Until that day, the seminar had been fascinating but extremely demanding. Hayes, the Theodore Z. Weiss Professor of Holocaust Studies at Northwestern University, had assigned conference attendees -- 19 scholars from across the United States, Canada and Mexico -- almost 200 pages of reading every night.

They'd been in the bubble of intense focus, but they'd heard about Barack Obama's Cairo speech, in which the president called out Iranian President Mahmoud Ahmadinejad for denying the Holocaust. They'd heard about Obama's subsequent trip to the Buchenwald concentration camp, where Obama declared "those who insist that the Holocaust never happened" are "ignorant and hateful."

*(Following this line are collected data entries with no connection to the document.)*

Within HSE06, Au substituting for Si at the Σ5 (001) twist grain boundary in diamond-cubic Si (charge 0, one solute atom per 1.48 nm²) (remark: not checked against measurements) is found to have a segregation energy from a substitutional site in bulk Si (negative if bound) (most stable site) of -1.09 eV.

Simulation summary

formula & space group & case & method & remark & result \\
\hline
NaCl-type InAs & - & Ni-on-In substitution (NiIn), 1 in 16 & TM & - & N(E) within ~0.4 eV of E_F 0.503 states/eV per atom \\
Ag1 Y5 & P4/mmm & (110) facet, 10.0 Å film & WC & - & WF 2.91 eV \\
Mg1 Pb2 Sn3 Te6 & C2/m & Bi-on-Sn substitution (BiSn) (site 2 of 2), 11.1% Bi & PBEsol & doubtful: the k-mesh, or the interpolation on it, may be too coarse & a-axis lattice constant 19.29 Å; b-axis lattice constant 4.434 Å; unit-cell edge length c 9.000 Å \\
As2 La2 Rh1 & P63/mmc & (11-20) facet, 4.2 Å film & r2SCAN+rVV10 & - & N(E) within ~0.2 eV of E_F 0.734 states/eV per atom \\
rhombohedral KNbO3 & R3m & Si-on-O substitution (SiO), 1 in 21 & HSE06 & - & calculated largest energy gap near the Fermi level 1.427 eV; calculated HOMO-LUMO gap 1.242 eV; total magnetic moment per cell 2 μB; max. atomic spin moment m_s 0.514 μB \\
O4 Pt1 Sn1 & Cmmm & (010) facet, 13.2 Å film & MACE-MPA-0 (machine-learned potential) & - & specific surface energy 0.75 J/m² \\
As1 O8 P1 Zn3 & P1 & - & r²SCAN & - & hole eff. mass (directional harmonic avg.) 2.068 mₑ; median photon energy hν for optical transitions 11.14 eV; alloy formation enthalpy from the P-1 parent compounds Zn3P2O8 and Zn3As2O8 -0.395 meV/atom \\
Cu1 O4 U1 & P21/c & (001) facet, 11.4 Å film & r²SCAN & - & specific surface energy 0.83 J/m² \\
Bi1 Cu1 Hf1 S4 & Imma & - & HISS & - & calculated largest energy gap near the Fermi level 1.561 eV; calculated HOMO-LUMO gap 1.561 eV \\
Al4 Rh1 Si2 Sr1 & P4/mmm & Tl-on-Al substitution (TlAl), 1 in 16 & r²SCAN & - & energy of substitution 1.70 eV \\
Al1 Po2 Tl1 & I4/mcm & (101) facet, 10.7 Å film & r²SCAN & - & EA 3.61 eV \\
Hf2Ti2VN5 & R-3m & neutral N vacancy (next to 3 Ti and 3 V), 40-atom cell, from the pure elements & HSE06 & doubtful: it includes the strain energy of another functional's geometry & ΔE_f 1.53 eV \\
As2 Cu1 Fe2 H2 O10 & P-1 & neutral vacant O site (VO) (next to 1 H), 34-atom cell & r²SCAN & not the ground state & max. atomic spin moment m_s 4.045 μB \\
zinc-blende HgSe & - & Cr-on-Hg substitution (CrHg), 1 in 16 & r2SCAN+rVV10 & - & energy of substitution -0.16 eV \\
Co2 Fe1 Ni2 & P-1 & - & PBEsol+DMFT & - & largest long-lived d-shell local moment in the paramagnetic state 1.829 μB; largest instantaneous d-shell magnetic moment 2.391 μB \\
Ta1 Zn7 & Fm-3m & - & r2SCAN+rVV10 & - & N(E) within ~0.4 eV of E_F 0.291 states/eV per atom \\
Al7P2AsSb4 & R3m & Si substituting for Sb (site 1 of 4), 1 in 16 & PBEsol & - & energy of substitution 0.75 eV \\
Al1 Ba1 Si2 Zn1 & I-4m2 & - & r²SCAN & - & a-axis lattice constant 4.524 Å; unit-cell edge length c 10.23 Å; mass density 4.534 g/cc; mean nearest-neighbor separation 2.739 Å; minimum atomic pair distance r_min 2.537 Å \\
CdCl2 & R-3m & - & GLLB-SC & doubtful & hole eff. mass (directional harmonic avg.) 1.442 mₑ \\
Co1 Hf1 Nb1 Si2 & C2/m & (010) facet, 3.8 Å film & r²SCAN & - & WF 4.46 eV \\
Hf2 S5 Te3 Zr2 & - & P-on-S substitution (PS) (site 3 of 5) in a sheet, 1 in 15 & r²SCAN & - & a-axis lattice constant 3.728 Å; b-axis lattice constant 13.17 Å; geometric thickness (center to center of the outermost atoms) 3.959 Å; ⟨d⟩ from the doped site to its 3 NNs 2.525 Å; relative change in area per atom 0.062 % \\
Se4 Sn1 Zn2 & P-42m & - & HSE06 & - & atomic volume 25.8 Å3/atom \\
At3 La1 & - & Se-on-At substitution (SeAt) (2-fold site) in a sheet, 1 in 24 & r²SCAN & - & calculated largest energy gap near the Fermi level 2.080 eV; calculated HOMO-LUMO gap 0.000 eV \\
C1 Hf2 N5 Zr4 & Pmmm & S-on-N substitution (SN) (site 1 of 3), 1 in 20 & HSE06 & - & N(E) within ~0.4 eV of E_F 0.275 states/eV per atom \\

First-principles data

compound; space group; system; functional; result
triclinic C8H9NSe; P-1, no. 2; -; HSE06+D3; computed lowest direct band-gap energy E_dir 3.134 eV
Na2CaHfTe4; P2/m; +2% biaxial strain in the (010) plane; DD-PBE0; computed lowest direct band-gap energy E_dir 0.875 eV
orthorhombic CH4P2S; P2_12_12, no. 18; at 0.5 GPa; HSE06+D3; computed lowest direct band-gap energy E_dir 2.463 eV
trigonal SnZrS2Se2; P-3m1, no. 164; on the lattice of TiSnS2Se2; mTASK; computed lowest direct band-gap energy E_dir 1.688 eV
Cs3LuF6; Fm-3m; on the lattice of Cs3ScF6; MS2; computed lowest direct band-gap energy E_dir 5.503 eV
orthorhombic C2H6S2; P2_12_12_1, no. 19; +4.5% shear strain between [100] and [010]; HISS; "computed lowest direct band-gap energy E_dir 6.078 eV; harmonic average of the effective mass of holes over crystal directions 3.335 m0"
K4Ag3AuZr2S8; C2; -; GGA-PBEsol; computed lowest direct band-gap energy E_dir 1.565 eV
orthorhombic NbOBr3; Aem2, no. 39; on the lattice of VOBr3; r²SCAN; computed lowest direct band-gap energy E_dir 1.884 eV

| Compound | Symmetry | System | Theory | Result |
|---|---|---|---|---|
| Ta7Cr | I4/mmm | on the lattice of V7Cr | r2SCAN+rVV10 | computed band gap 0.0 eV |
| MoTiCN | R3m | - | LDA | mean density of states in a window of roughly ±0.2 eV centred on E_F 0.386 states/eV per atom; Fermi velocity averaged over the Fermi surface 5.372 10⁵ m/s |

- HfZr$_{3}$N$_{4}$ (space group P$\bar{3}$m1, No. 164), at a pressure of 8 GPa: PBEsol calculated energy gap 0.00 eV
- wurtzite GaAs: PBEsol volume per atom 23.2 Å³ per atom [measured: GaAs (F-43m): volume = 22.59 Å³/atom (diffraction)]
- OsSb$_{2}$ (space group Pnnm, No. 58): r²SCAN cell parameter a 5.965 Å, cell parameter along the b axis 6.723 Å, lattice constant c 3.242 Å, crystal density 11.08 g/cm³, mean nearest-neighbour distance 2.644 Å, shortest bond length from Sb to its first coordination sphere 2.644 Å [measured: a = 5.941, b = 6.687, c = 3.211 Å (diffraction, on the paper's own axes), density = 11.31 g/cm³ (loellingite)]
- Cs$_{2}$MoCl$_{6}$ (space group Fm$\bar{3}$m, No. 225): PBEsol single-crystal elastic constant C44 7.33 GPa, highest spin moment of any atom 1.602 μ_B, polycrystalline Poisson's ratio ν (Hill average) 0.295, longitudinal sound velocity v$_{l}$ (polycrystalline) 2.313 km s⁻¹, polycrystalline transverse sound velocity 1.247 km s⁻¹, Debye temperature from elastic constants 134.4 K
- SiGe (space group P$\bar{3}$m1, No. 164): LDA frequency of the lowest Γ-point optical mode (negative values denote imaginary frequencies) 72.86 cm⁻¹
- TaP (space group P$\bar{6}$m2, No. 187): PW91 frequency of the lowest Γ-point optical mode (negative values denote imaginary frequencies) 324.0 cm⁻¹
- Mg3Cu3As4 (space group P-43m): revTPSS (remark: doubtful: it includes the strain energy of another functional's geometry) formation enthalpy -0.11 eV per atom
- Lu$_{2}$Bi$_{2}$AsCl (space group P3m1, No. 156): PBE+D3(BJ) calculated energy gap 0.00 eV
- LiFeNbO$_{4}$ (space group Imma, No. 74): LDA longest Li bond length in the first coordination shell 1.981 Å
- BaMgSeTe (space group R3m, No. 160): GW (G0W0@PBE) calculated direct band gap 2.671 eV
- monoclinic In3TeSeS (space group No. 8), +1% biaxial strain in the (100) plane: PBE+D3(BJ) calculated direct band gap 0.404 eV
- L10 CuNi, +3% [100] uniaxial strain: r²SCAN calculated energy gap 0.00 eV
- 2H delafossite CuGaO$_{2}$: MACE-MPA-0 (machine-learned potential) frequency of the lowest Γ-point optical mode (negative values denote imaginary frequencies) 46.87 cm⁻¹
- InS (space group I4/mcm), +0.75% uniaxial strain along [001]: SevenNet-0 (machine-learned potential) volume per atom 26.2 Å³ per atom [measured: unstrained InS (Pnnm): volume = 23.29 Å³/atom (diffraction)]
- Hf$_{3}$Ti$_{4}$N$_{7}$ (space group Immm, No. 71): vdW-DF2 (remark: doubtful: it includes the strain energy of another functional's geometry) formation enthalpy -1.85 eV per atom
- PbZnSeTe (space group P3m1, No. 156): PBE effective mass of electrons 0.32 mₑ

We ran PBEsol on YCd2AsO6 (space group R3) and found that its hole mass (harmonic mean over directions) is 2.679 m_e, its shear modulus (Hill average) is 71.38 GPa, its Young's modulus (Hill average) is 186.1 GPa, its elastic constant C11 is 298.9 GPa and its elastic constant C12 is 135.6 GPa.
We ran r2SCAN+D3(BJ)-ATM on KNaSbH (space group P3m1) and found that its hole mass (harmonic mean over directions) is 0.706 m_e.
We ran TASK on Y<sub>4</sub>SeS<sub>3</sub>Te<sub>2</sub> (space group C2) and found that its hole mass (harmonic mean over directions) is 0.508 m_e.
We ran PBEsol on InGeO<sub>3</sub> (space group P-31m) and found that its hole mass (harmonic mean over directions) is 0.805 m_e, its shear modulus (Hill average) is 43.39 GPa, its Young's modulus (Hill average) is 114.8 GPa, its elastic constant C11 is 207.0 GPa, its elastic constant C12 is 84.60 GPa and its elastic constant C13 is 67.77 GPa.
When CaMgBiCl (space group R-3m) is calculated with rVV10, the hole mass (harmonic mean over directions) is 0.271 m_e, the shear modulus (Hill average) is 19.68 GPa, the Young's modulus (Hill average) is 50.31 GPa, the elastic constant C11 is 60.67 GPa and the elastic constant C12 is 27.91 GPa.
We ran optB88-vdW on CdPb<sub>5</sub>S<sub>2</sub>Se<sub>4</sub> (space group P1) (remark: doubtful) and found that its hole mass (harmonic mean over directions) is 0.227 m_e.
We ran TASK on CdZnAl<sub>4</sub>O<sub>8</sub> (space group F-43m) and found that its hole mass (harmonic mean over directions) is 1.007 m_e.
We ran LDA on GeSi9 (space group I-4) and found that its hole mass (harmonic mean over directions) is 0.210 m_e.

Apparently von Brunn heard about it too. A search of the suspect's car, found double-parked outside the museum, turned up a notebook which contained such gems as this: "Obama does what his Jew owners tell him to do." Yes, apparently the president is a pawn of Christian, Muslim and Jewish extremism. Quite a feat.

Gubkin-Malicdem came home late Friday night, having missed her and husband Richard's seventh wedding anniversary -- and, worse for a mother not accustomed to such separations, two weeks of her 16-month-old son's life. But she returns with a new grasp of her career mission.

"Some people call Holocaust deniers crazy," she said. "But to dismiss them as crazy removes the responsibility. And we've seen how perfectly sane, rational people managed to participate in the murder of 6 million Jews."

Gubkin-Malicdem teaches her course on the Holocaust for the first time this fall. She'll be well prepared.